Transcribe the listing below only from the line with "## CaCuF4 in Pnc2" up to and including the line with "net magnetization: 1.17 μB/atom".
====
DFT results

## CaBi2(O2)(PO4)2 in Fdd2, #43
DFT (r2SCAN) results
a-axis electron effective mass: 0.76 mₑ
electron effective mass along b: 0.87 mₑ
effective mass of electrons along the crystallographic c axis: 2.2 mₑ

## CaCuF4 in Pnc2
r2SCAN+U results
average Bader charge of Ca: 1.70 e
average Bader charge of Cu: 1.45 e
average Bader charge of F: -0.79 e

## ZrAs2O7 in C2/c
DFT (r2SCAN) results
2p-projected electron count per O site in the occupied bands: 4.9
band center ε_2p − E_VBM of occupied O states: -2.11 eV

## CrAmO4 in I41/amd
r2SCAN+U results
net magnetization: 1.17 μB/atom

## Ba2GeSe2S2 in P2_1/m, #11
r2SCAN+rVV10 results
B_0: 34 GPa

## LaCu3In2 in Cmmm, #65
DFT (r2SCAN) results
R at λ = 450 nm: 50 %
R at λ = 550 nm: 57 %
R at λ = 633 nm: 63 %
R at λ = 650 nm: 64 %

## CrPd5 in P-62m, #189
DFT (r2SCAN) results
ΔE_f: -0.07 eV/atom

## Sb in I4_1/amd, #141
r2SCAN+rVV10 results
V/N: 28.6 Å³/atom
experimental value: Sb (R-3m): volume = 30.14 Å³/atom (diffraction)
====
- [OUTPUT FOR THIS EXERCISE]:
## CaCuF4 in Pnc2
r2SCAN+U results
average Bader charge of Ca: 1.70 e
average Bader charge of Cu: 1.45 e
average Bader charge of F: -0.79 e

## ZrAs2O7 in C2/c
DFT (r2SCAN) results
2p-projected electron count per O site in the occupied bands: 4.9
band center ε_2p − E_VBM of occupied O states: -2.11 eV

## CrAmO4 in I41/amd
r2SCAN+U results
net magnetization: 1.17 μB/atom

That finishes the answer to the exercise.